- Activity:
Hand back the entries below exactly.

Collected data entries:
Relaxed structures: CoTeI

In CoTeI, every I atom was replaced by Cl or Br. Each began in the structure of CoTeI, and the atoms and the lattice relaxed within its symmetry.

CoTeI (P21/m), relaxed in rev-vdW-DF2 (VASP):
{"group": "P2_1/m", "cell": {"a": 6.042, "b": 3.758, "c": 6.696, "beta": 91.63}, "sites": [["Co", "2e", 0.4961, 0.75, 0.7548], ["I", "2e", 0.2595, 0.75, 0.4103], ["Te", "2e", 0.2874, 0.25, 0.9186]]}

CoTeI (P21/m), relaxed in vdW-DF2 (SIESTA):
{"group": "P2_1/m", "cell": {"a": 6.249, "b": 3.929, "c": 6.961, "beta": 91.12}, "sites": [["Co", "2e", 0.4965, 0.75, 0.7581], ["I", "2e", 0.2573, 0.75, 0.4128], ["Te", "2e", 0.2816, 0.25, 0.9183]]}

CoTeCl (P21/m), relaxed in rev-vdW-DF2 (VASP):
{"group": "P2_1/m", "cell": {"a": 5.684, "b": 3.538, "c": 6.301, "beta": 91.54}, "sites": [["Cl", "2e", 0.2746, 0.75, 0.4203], ["Co", "2e", 0.4987, 0.25, 0.2613], ["Te", "2e", 0.2708, 0.25, 0.9168]]}

CoTeCl (P21/m), relaxed in vdW-DF2 (SIESTA):
{"group": "P2_1/m", "cell": {"a": 5.849, "b": 3.713, "c": 6.507, "beta": 91.76}, "sites": [["Cl", "2e", 0.2753, 0.75, 0.419], ["Co", "2e", 0.499, 0.25, 0.2603], ["Te", "2e", 0.2652, 0.25, 0.9127]]}

CoTeBr (P21/m), relaxed in rev-vdW-DF2 (VASP):
{"group": "P2_1/m", "cell": {"a": 5.803, "b": 3.622, "c": 6.479, "beta": 90.92}, "sites": [["Br", "2e", 0.2638, 0.75, 0.4186], ["Co", "2e", 0.4984, 0.75, 0.7467], ["Te", "2e", 0.2767, 0.25, 0.9203]]}

CoTeBr (P21/m), relaxed in vdW-DF2 (SIESTA):
{"group": "P2_1/m", "cell": {"a": 5.981, "b": 3.796, "c": 6.713, "beta": 90.79}, "sites": [["Br", "2e", 0.2646, 0.75, 0.4192], ["Co", "2e", 0.4989, 0.75, 0.7485], ["Te", "2e", 0.2713, 0.25, 0.9179]]}

CoTeBr (P21/m), held on the lattice of CoTeI, relaxed in r2SCAN+rVV10 (VASP):
{"group": "P2_1/m", "cell": {"a": 6.287, "b": 3.742, "c": 6.657, "beta": 91.55}, "sites": [["Br", "2e", 0.2865, 0.75, 0.4159], ["Co", "2e", 0.4991, 0.25, 0.2499], ["Te", "2e", 0.298, 0.25, 0.9166]]}

CoTeBr (P21/m), held on the lattice of CoTeI, relaxed in rev-vdW-DF2 (VASP):
{"group": "P2_1/m", "cell": {"a": 6.042, "b": 3.758, "c": 6.696, "beta": 91.63}, "sites": [["Br", "2e", 0.2797, 0.75, 0.4153], ["Co", "2e", 0.4995, 0.75, 0.7505], ["Te", "2e", 0.2917, 0.25, 0.9169]]}

CoTeBr (P21/m), held on the lattice of CoTeI, relaxed in vdW-DF2 (SIESTA):
{"group": "P2_1/m", "cell": {"a": 6.25, "b": 3.929, "c": 6.961, "beta": 91.11}, "sites": [["Br", "2e", 0.2797, 0.75, 0.417], ["Co", "2e", 0.4991, 0.75, 0.752], ["Te", "2e", 0.2851, 0.25, 0.9164]]}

- Answer space:
Relaxed structures: CoTeI

In CoTeI, every I atom was replaced by Cl or Br. Each began in the structure of CoTeI, and the atoms and the lattice relaxed within its symmetry.

CoTeI (P21/m), relaxed in rev-vdW-DF2 (VASP):
{"group": "P2_1/m", "cell": {"a": 6.042, "b": 3.758, "c": 6.696, "beta": 91.63}, "sites": [["Co", "2e", 0.4961, 0.75, 0.7548], ["I", "2e", 0.2595, 0.75, 0.4103], ["Te", "2e", 0.2874, 0.25, 0.9186]]}

CoTeI (P21/m), relaxed in vdW-DF2 (SIESTA):
{"group": "P2_1/m", "cell": {"a": 6.249, "b": 3.929, "c": 6.961, "beta": 91.12}, "sites": [["Co", "2e", 0.4965, 0.75, 0.7581], ["I", "2e", 0.2573, 0.75, 0.4128], ["Te", "2e", 0.2816, 0.25, 0.9183]]}

CoTeCl (P21/m), relaxed in rev-vdW-DF2 (VASP):
{"group": "P2_1/m", "cell": {"a": 5.684, "b": 3.538, "c": 6.301, "beta": 91.54}, "sites": [["Cl", "2e", 0.2746, 0.75, 0.4203], ["Co", "2e", 0.4987, 0.25, 0.2613], ["Te", "2e", 0.2708, 0.25, 0.9168]]}

CoTeCl (P21/m), relaxed in vdW-DF2 (SIESTA):
{"group": "P2_1/m", "cell": {"a": 5.849, "b": 3.713, "c": 6.507, "beta": 91.76}, "sites": [["Cl", "2e", 0.2753, 0.75, 0.419], ["Co", "2e", 0.499, 0.25, 0.2603], ["Te", "2e", 0.2652, 0.25, 0.9127]]}

CoTeBr (P21/m), relaxed in rev-vdW-DF2 (VASP):
{"group": "P2_1/m", "cell": {"a": 5.803, "b": 3.622, "c": 6.479, "beta": 90.92}, "sites": [["Br", "2e", 0.2638, 0.75, 0.4186], ["Co", "2e", 0.4984, 0.75, 0.7467], ["Te", "2e", 0.2767, 0.25, 0.9203]]}

CoTeBr (P21/m), relaxed in vdW-DF2 (SIESTA):
{"group": "P2_1/m", "cell": {"a": 5.981, "b": 3.796, "c": 6.713, "beta": 90.79}, "sites": [["Br", "2e", 0.2646, 0.75, 0.4192], ["Co", "2e", 0.4989, 0.75, 0.7485], ["Te", "2e", 0.2713, 0.25, 0.9179]]}

CoTeBr (P21/m), held on the lattice of CoTeI, relaxed in r2SCAN+rVV10 (VASP):
{"group": "P2_1/m", "cell": {"a": 6.287, "b": 3.742, "c": 6.657, "beta": 91.55}, "sites": [["Br", "2e", 0.2865, 0.75, 0.4159], ["Co", "2e", 0.4991, 0.25, 0.2499], ["Te", "2e", 0.298, 0.25, 0.9166]]}

CoTeBr (P21/m), held on the lattice of CoTeI, relaxed in rev-vdW-DF2 (VASP):
{"group": "P2_1/m", "cell": {"a": 6.042, "b": 3.758, "c": 6.696, "beta": 91.63}, "sites": [["Br", "2e", 0.2797, 0.75, 0.4153], ["Co", "2e", 0.4995, 0.75, 0.7505], ["Te", "2e", 0.2917, 0.25, 0.9169]]}

CoTeBr (P21/m), held on the lattice of CoTeI, relaxed in vdW-DF2 (SIESTA):
{"group": "P2_1/m", "cell": {"a": 6.25, "b": 3.929, "c": 6.961, "beta": 91.11}, "sites": [["Br", "2e", 0.2797, 0.75, 0.417], ["Co", "2e", 0.4991, 0.75, 0.752], ["Te", "2e", 0.2851, 0.25, 0.9164]]}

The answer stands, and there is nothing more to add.